The allegations arose when the attorney for an indicted associate of President Donald Trump's personal attorney Rudy Giuliani said he was willing to tell Congress that Nunes met with that ex-Ukrainian prosecutor, Viktor Shokin, about investigating former Vice President Joe Biden and his son, Hunter Biden, who had business dealings in Ukraine.
Trump's efforts to have Ukraine investigate the Bidens are at the center of the ongoing impeachment inquiry. As the top Republican on the House Intelligence Committee, Nunes plays a leading role in the probe.
As vice president, the elder Biden pushed for Ukraine to oust Shokin — an effort backed by the wider international community — because the prosecutor was allegedly ignoring corruption in the country. Trump and his allies have accused the former vice president of ousting Shokin to protect his son, who sat on the board of a Ukrainian gas company that was under investigation. However, that investigation was dormant by the time the then-vice president pushed for Shokin's ouster, and multiple impeachment witnesses have testified that there was no credibility to the idea that the then-vice president acted improperly
Joseph A. Bondy, an attorney for Lev Parnas, the indicted Giuliani associate who assisted in his push for Ukrainian probes, told NBC News that his client was willing to testify before Congress that Nunes met with Shokin.

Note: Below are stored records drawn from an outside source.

First-principles data

Formula; Space group; Method; Shear modulus [GPa]; Young's modulus [GPa]; lab value
cuprous selenide (Cu2Se); P4212; r2SCAN meta-GGA; 19; 46; -
CaPt8; I4/mmm; r2SCAN meta-GGA; 79; 211; -
bismuth vanadium tungsten oxide (Bi4V2W2O17); P1; r²SCAN+U; 29; 67; -
Al2TeO6; P42/mnm; r2SCAN meta-GGA; 147; 363; -
barium bismuth oxide (Ba2Bi2O5); P21/c; r2SCAN meta-GGA; 25; 64; -
cesium copper phosphide (CsCu4P2); R-3m; r2SCAN meta-GGA; 28; 75; -
hafnium gallium carbide (Hf2GaC); R-3m; r2SCAN meta-GGA; 101; 246; -
magnesium tin arsenide (MgSnAs2); P-4m2; r2SCAN meta-GGA; 25; 65; -
HgNa2SiS4; I-4; r2SCAN meta-GGA; 10; 27; -
hafnium silicide (Hf5Si4); Pnma; r2SCAN meta-GGA; 92; 229; -
LiCu5Pt6O12; P2/m; r2SCAN meta-GGA; 45; 124; -
cobalt hafnium telluride (CoHf2Te2); C2/m; r²SCAN+rVV10; 12; 33; -
CsTa3S6; P63/mcm; r2SCAN meta-GGA; 22; 56; -
Ta6BCN; P312; r2SCAN meta-GGA; 138; 352; -
tungsten molybdenum antimonide (W16Mo15Sb); Immm; r2SCAN meta-GGA; 139; 359; -
orthorhombic inverse perovskite Sr3SiO; -; r2SCAN meta-GGA; 36; 87; -
CaPrGe3; Cmcm; r2SCAN meta-GGA; 28; 73; -
Ba2ZrNbO6; R-3m; r2SCAN meta-GGA; 38; 105; -
intermetallic OsRh2Pt; I4/mmm; r2SCAN meta-GGA; 186; 467; -
TlCoO4H2; Cm; r²SCAN+rVV10; 34; 92; -
ZnThAsN; P4/nmm; r²SCAN+rVV10; 50; 125; -
α′-InAg3; Pm-3m; r2SCAN meta-GGA; 19; 53; InAg3 (alloy, P63/mmc): Young's modulus 82.3 GPa (303 K, nanoindentation)
intermetallic Mn2FeGaAl2; C2/m; r2SCAN meta-GGA; 70; 173; -
lanthanum osmium iridium boride (LaOsIrB2); Fdd2; r2SCAN meta-GGA; 67; 181; -
Al2Zn2Ir5NaAs; P4/nmm; r2SCAN meta-GGA; 62; 158; -
Zr8B5AsN4; P63/mmc; r2SCAN meta-GGA; 150; 367; -
copper magnesium aluminum telluride (CuMg2AlTe4); Pc; r²SCAN+rVV10; 17; 47; -
Mg10Zn5RuF32; Pmmm; r2SCAN meta-GGA; 46; 120; -
barium carbide (Ba2C3); C2/m; r2SCAN meta-GGA; 19; 51; -
intermetallic Co3Ru; P-6m2; r2SCAN meta-GGA; 115; 297; -
Ir3AuSn4; Pmn21; r2SCAN meta-GGA; 51; 137; -
calcium terbium selenide (Ca2Tb2Se5); P-3m1; r²SCAN+rVV10; 20; 52; -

Simulation summary

Compound	Space group	Theory	Mean Bader effective charge QB of La [e]	Mean Bader effective charge QB of Cu [e]	Mean Bader effective charge QB of As [e]	Mean Bader effective charge QB of O [e]	Mean Bader effective charge QB of Se [e]
LaCu2As2O4Se2	C2/m	r²SCAN	2.26	0.47	1.57	-1.27	-0.63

"I can confirm that Victor Shokin told Lev Parnas that he had met with Nunes in Vienna in late 2018, and that Derek Harvey informed that they were investigating the activities of Joe and Hunter Biden related to Burisma," Bondy told NBC News. Harvey, a former member of Trump's National Security Council, is Nunes' investigator.
Congressional records show Nunes traveled to Europe last year on Nov. 30 and returned Dec. 3. Those records to not indicate whether Nunes went to Vienna nor with whom he met.
Parnas' offer was first reported by CNN. On Wednesday, the Daily Beast reported Parnas helped arrange meetings for Nunes in Europe last year. Nunes has said that he plans to sue both news outlets. His office has not responded to NBC News’ requests for comment.
Parnas was indicted last month for allegedly making illegal campaign contributions. He pleaded not guilty.
Speaking with CBS's "Face the Nation," Rep. Jim Himes, D-Conn., said he didn't know whether the allegations against Nunes were true but that he would be interested in hearing from Parnas on the matter.
"That's actually what the president is accused of doing, misusing public dollars for a political purpose," Himes said. "Look, I haven't seen evidence one way or the other [about Nunes], but obviously Mr. Parnas may be able to cast some light on that."
House Intelligence Chairman Adam Schiff, D-Calif., told CNN's "State of the Union" he could not "go into the" specifics of the allegations against Nunes, but said his committee has "had discussions with the Southern District of New York in terms of Mr. Nunes' conduct."
"If he was on a taxpayer-funded CODEL — and I say if — seeking dirt on a potential Democratic candidate for president, Joe Biden, that will be an ethics matter," he said, pointing to a potential Ethics Committee investigation of Nunes. "That's not before our committee."